4. Tell us that some tyrant or other has Weapons of Mass Destruction, honest to God, they're just invisible is all.

5. Set us down in front of a tv tuned to Fox News for a couple hours.

Seriously, this is the land of the free and the home of the scared. Your story would work better if there was some other reason why your girl was being tortured.

Patriotically,

ARc

Chelsea Pitcher said...

This is a really great query, and I think you'll definitely get some bites on this. I'd read it.
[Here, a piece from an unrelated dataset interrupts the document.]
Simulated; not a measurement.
{"formula": "Lu5Ge3", "space_group": "P6_3/mcm", "property": "relaxed structure and ground state", "method": {"name": "PBE", "program": "VASP 6.6.1", "in_general": "The crystal is relaxed with density functional theory in VASP, a plane-wave PAW code, using PBE, a GGA functional, with spin. DFT starts from a learned potential's guess (PET-MAD or PET-OMat) where that lies near the starting structure, and from the starting structure too where the guess goes far. A few collinear magnetic orders are tried wherever a moment survives, and the relaxation keeps the starting symmetry unless such an order lowers it. All this is at 0 K, for perfectly ordered crystals, without zero-point energy, spin–orbit coupling, a Hubbard U or long-range dispersion forces. VASP gives the energies, forces and stresses, and our own optimiser moves the atoms and the cell, with the stress corrected for the finite cutoff."}, "structure": {"cell": {"a": 8.296, "c": 6.218}, "sites": [["Lu", "4d", "1/3", "2/3", 0], ["Lu", "6g", 0.2406, 0, 0.25], ["Ge", "6g", 0.6056, 0, 0.25]], "relaxed_in": "PBE", "starting_structure": "a calculated one from the Materials Project", "before_relaxation": {"space_group": "P6_3/mcm", "cell": {"a": 8.233, "c": 6.204}, "sites": [["Lu", "4d", "1/3", "2/3", 0], ["Lu", "6g", 0.2412, 0, 0.25], ["Ge", "6g", 0.6064, 0, 0.25]]}}, "values": {"volume_Å3_per_atom": 23.17, "density_g_per_cm3": 9.79, "formation_energy_eV_per_atom": -0.77, "band_gap_eV": 0.0, "magnetic_order": "none"}, "notes_on_the_results": {"notes": ["Relaxed Lu₅Ge₃: space group P6_3/mcm, 16 atoms in the primitive cell, 23.17 Å³ per atom, 9.79 g/cm³", "Neighbours: Lu1 has 6 Ge at 2.99 Å and 8 Lu (2 at 3.11 and 6 at 3.58 Å). Lu2 has 5 Ge (2 at 2.86, 1 at 3.03 and 2 at 3.36 Å) and 10 Lu (2 at 3.46, 4 at 3.58 and 4 at 3.69 Å). Ge has 9 Lu at 2.86 to 3.36 Å. The shortest Ge–Ge distance is 3.57 Å.", "Formation energy: −0.770 eV per atom, from hcp Lu (space group P6_3/mmc) and Ge (space group Fd-3m).", "Magnetism: no moments. No lower state came from starting with parallel spins.", "Band gap (PBE): none, so it is a metal. The density of states at the Fermi level, averaged over about 0.1 eV, is 0.49 per eV per atom."]}, "run_times": {"this_calculation": ["VASP, PBE single point, 4 runs (16 atoms): from 61 s (80 k-points, light settings) to 2.8 min (80 k-points, spin-polarised, light settings) on 32 vCPUs, summing to 8.3 min.", "The learned potential PET-OMat, finite-difference Hessian to precondition DFT's relaxation (16 atoms): 10 s on 4 vCPUs (Intel Xeon).", "VASP, PBE relaxation (16 atoms, 80 k-points, 17 steps): 26 min on 32 vCPUs (AMD EPYC).", "VASP, PBE single point with band energies (16 atoms, 175 k-points, bands at 64 k-points): 4.8 min on 32 vCPUs (Intel Xeon).", "Together these used 21 vCPU-hours."]}}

I do have a few questions though:

Since the cube was invented, why is America the only one using it? Surely other counties would want it, and if the US didn't want to share it, they'd probably try to take it. And then America would obliterate them by using the power of love.

Now that's ironic.

Is that what happened? Or has America become a superpower because they have the cube and everyone else is dependent on now-archaic methods of energy?

For the record, I had no trouble believing Americans wouldn't go back to using oil after they'd had the cube. Why would they, if the cube worked so much better? And if the government was like, "We're only tormenting Really Bad Guys, and if you fight us on this, we'll have to go overseas to get oil again, and that'll kill millions"...

Well, anyway, I buy it.

Which brings us to the word "millions" in your query. Where are these millions coming from? And if fear is such a reliable energy source, why do they need that many victims? These kind of questions can be avoided by taking "millions" out of the query. "The torment of innocent people" is still a very high stake, and we'll empathize with Dot's desire to stop it.

I just have one more question: is Dot running toward her dad, in the California facility, and at the same time running from the agents, who want to take her to the California facility?

"It's hard to imagine Americans putting up with torturing millions of people just so our appliances will work."

...........Like cars?

Evil Editor said...

Yes, like cars. Maybe the author isn't the only one who shouldn't use the word "millions."

none said...

Hmm, so, presumably using emotions for power consumes them. Would you want to be in the room with someone you've been torturing once they cease to feel any fear at all? Cos I wouldn't.

Dave Fragments said...

[It's 0112358.]

A-HA HA HA HA HA HA HA

That's so very cruel of you. Mathematically speaking.

1123581321 would be artistically crueler.

AlaskaRavenclaw said...

Right. Much more believable that we would torture just a few people. Perhaps by carting them off to a US military base in Cuba, holding them for years sans court proceedings, and waterboarding them. Or we might ship them off to Egypt, Jordan, Morocco, and Uzbekistan to be tortured by people with more experience.

Just wildly imagining dystopia here.

Sigh.

khazar-khum said...

erostru 1072To me, torture connotes pain, not fear. Fear is much more subjective. You could probably run the world on the common netizen fear of clowns.

A. M. Perkins said...

Is it just me, or is this the basic premise of Monsters, Inc. except in reverse?

(energy from fear vs. energy from joy/love)

150 said...

Can I presume her full name is Dorothy? Dorothy Parker?

I, too, had trouble understanding why the nation's roller coasters, haunted houses and movie theaters can't be retrofit as local power suppliers. Or maybe brothels, churches, or sports stadiums. Aside from not being objectively evil, that just seems easier.

In a second read, I'm also curious how Dot ended up behind Door Number Four if she's the creator's daughter and an important person to keep alive. Maybe describing those circumstances would make everything clearer.

Chelsea Pitcher said...

Per my earlier comment: being blown to bits + having ones limbs shot off = things that are torturous.

I do hope the author shows up and will give us a rewrite.

Chelsea Pitcher said...

I wasn't trying to be offensive before, btw. Your comment just took me by surprise me. But now I think it comes down to a difference in definition of torture, rather than perception.

Anonymous said...

Hi, Author here. Sorry it took me so long to respond. Thanks for posting EE and for all your comments!

You've given me a lot to think about. I'm going to chew on this a while and see what I come up with, but some aspects of the story as well as the query are definitely shifting and some different world-building is going down to address plausibility.

Thanks again!

Anonymous said...

Hey! I just wanted to check in and say thanks to EE and to everyone who took the time to comment on this query. I got an agent!!